Not WW1, but air combat was the basis of Lanchester's Theory of Battles. |
In the previous instalment, I discussed a theory of battles suggested by one F.W. Lanchester. What he had in mind was the random melee of the type imagined of the aerial dogfights of World War One. It was in 1916 that Lanchester published his ideas.
The theory was that in such a random environment, the outcome was determined by the squares of the numbers involved on each side. One of the assumptions behind this was that all combatants were in it with an equal chance of killing or being killed. If one side has more battle prowess (man for man) than the other, it might affect the scale of the outcome, but, if outnumbered two to one, they had to have four times the battle prowess (however that might be measured) than their opponents, and that just to come out even (mutual annihilation).
An article by Graham Jones in Wargames illustrated back in 1991 pointed out the limitations of this theory in the absence of randomness. However, upon reading that article, it occurred to me that some randomness did exist in the scenario he used to illustrate the problem. This was a force of 1200 people against 600, in which both sides had 200 in the firing line.
Extending the Theory
...It seemed to me that Lanchester's theory could be extended to cope with this, and even more general cased, i.e. to include firefights. True, the randomness of elimination of individuals does not extend over the entire forces, but it is reasonable to suppose that it will apply to the embattled front ranks - the forces actually engaged. This will be our first assumption. Our second will be that the unengaged ranks will act as a reserve from which losses will be replaced as they occur.A generalised battle along these lines might have as many as three 'phases'.
PHASE I:
Both sides have engaged in the actual fighting some number less than their overall numerical strength. The remainder on each side forms a reserve pool of replacements. The number engaged on each side need nit be equal.
PHASE II:
One side has been so reduced in numbers as to have exhausted its reserve pool.
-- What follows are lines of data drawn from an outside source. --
- BeGaPTe(11-20) surface in R3m: ML-r2SCAN E_vac − E_VBM 5.38 eV
- KThF5 in C2/c, (110) surface: ML-r2SCAN E_vac − E_VBM 8.44 eV
- DyGa3C3(011) surface in Pnma: ML-r2SCAN+rVV10 (remark: 4f levels left out) E_vac − E_VBM 4.07 eV
- CsW2(SbO2)F14(1-10) surface in P-1: ML-r2SCAN+rVV10 E_vac − E_VBM 9.70 eV
- Hf2GeO6(31-1) surface in C2/c: ML-r2SCAN E_vac − E_VBM 7.47 eV
- CaTa6O16(010) surface in Pm: ML-r2SCAN E_vac − E_VBM 6.92 eV
- CdYMgTaO6(100) surface in P2_1: ML-r2SCAN E_vac − E_VBM 6.23 eV
- BiAlO3(101) surface in Pbam: ML-r2SCAN E_vac − E_VBM 5.76 eV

Ca3Mg2Mn4Pd15Au4 [P3m1] by ML-r2SCAN → E_form -0.54 eV atom⁻¹
P-6m2 WC(10-10) on P63/mmc BN(0001) by ML-r²SCAN+rVV10 with HSE06 band edges (remark: this method failed a lab check) → n-type SBH 3.98 eV
CuHgSiPS2 [C222_1], (010) slab by ML-r2SCAN → ionization potential 5.32 eV
Sr2AlGeAs [P2_1/m] by ML-r²SCAN and r²SCAN+rVV10 → static dielectric constant κ 20.2
Li2PdO2 [Immm] by ML-r2SCAN → estimated VBM–CBM gap 1.65 eV
Y3Pd2Ga7 [P-3m1], (0001) surface by ML-r2SCAN → E_vac − EF 3.77 eV
LaTi3Se [Cmcm] by ML-r2SCAN → E_form -0.62 eV atom⁻¹
Li3P7 [P212121], C on P's site by ML-r²SCAN with HSE06 band edges (remark: further charges may be stable) → (0/-1) defect level above the top of the valence band 0.60 eV
Hf8In3Ni4Pd28Pt21 [P-3m1] by ML-r2SCAN → G 74 GPa
Co2MgSiTe4 [Pmn2_1], migration of the Co vacancy, ion charge: 1, path: the easiest by ML-HSE06 on a learned potential's paths → Em 1.29 eV
MgNb2N3 [P-31m], (11-21) slab by an ML model of the study of adsorption in HSE06 (starting from r²SCAN's structures) → hydrogen adsorption energy calculated with the HSE06 hybrid functional -0.63 eV
amorphous (In2O3)0.325(SnO2)0.53(SiO2)0.146 by ML-r2SCAN (remark: a learned potential made the glass) → dielectric constant κ (static) 14.3
MgGeO3 [R-3], (10-14) slab, from the bulk band edges by ML-HSE06 → ionization potential 9.15 eV
ZnNiOS [P6_3mc], (11-20) slab by ML-r2SCAN → E_surf 0.74 J m-2
CaMg5Zn6 [Immm] by ML-r2SCAN → estimated VBM–CBM gap 0.00 eV
cubic BaS(100)/rhombohedral AlF3(01-12) by ML-r²SCAN+rVV10 (remark: this method failed a lab check) → W_sep 0.40 J m-2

Its losses among those engaged can no longer be made good; and the force's fighting strength now declines. A battle could end in this phase.
PHASE III:
Both sides have used up their reserve pools. This is the straightforward Lanchester battle.
Our extended battles might pass through any or all of these 'phases'.
General Postulate:
A more general postulate than Lanchester's might beThe outcome of a battle depends upon the product of overall numerical strength and the numbers engaged at any given moment. This, of course, becomes the square of either if they are equal.
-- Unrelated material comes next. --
At the ML-r²SCAN level, the (21-31) surface of BaPtBi [P-6m2] shows a direction-averaged surface stress (tensile positive) of 0.33 N/m.
At the ML-r²SCAN level, a (10-14) slab of lanthanum aluminum oxide (LaAlO$_3$) [R-3c] shows a direction-averaged surface stress (tensile positive) of 1.54 N/m.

Symbolic Expression of the Generalised Theory:
What follows is in symbolic form the outcomes of the battles of the types just described. For reasons of (a) space and (b) I'd have otherwise to fiddle around with more symbols than indices and square roots, I'll omit the mathematical process I took to reach these conclusions. They weren't hard.
In what follows:
R = numerical strength of RED
B = numerical strength of BLUE
r = maximum number of RED individuals that can engage at any time
b = maximum number of BLUE that can engage at any time
p = relative effectiveness of RED soldiers, compared with the basis of...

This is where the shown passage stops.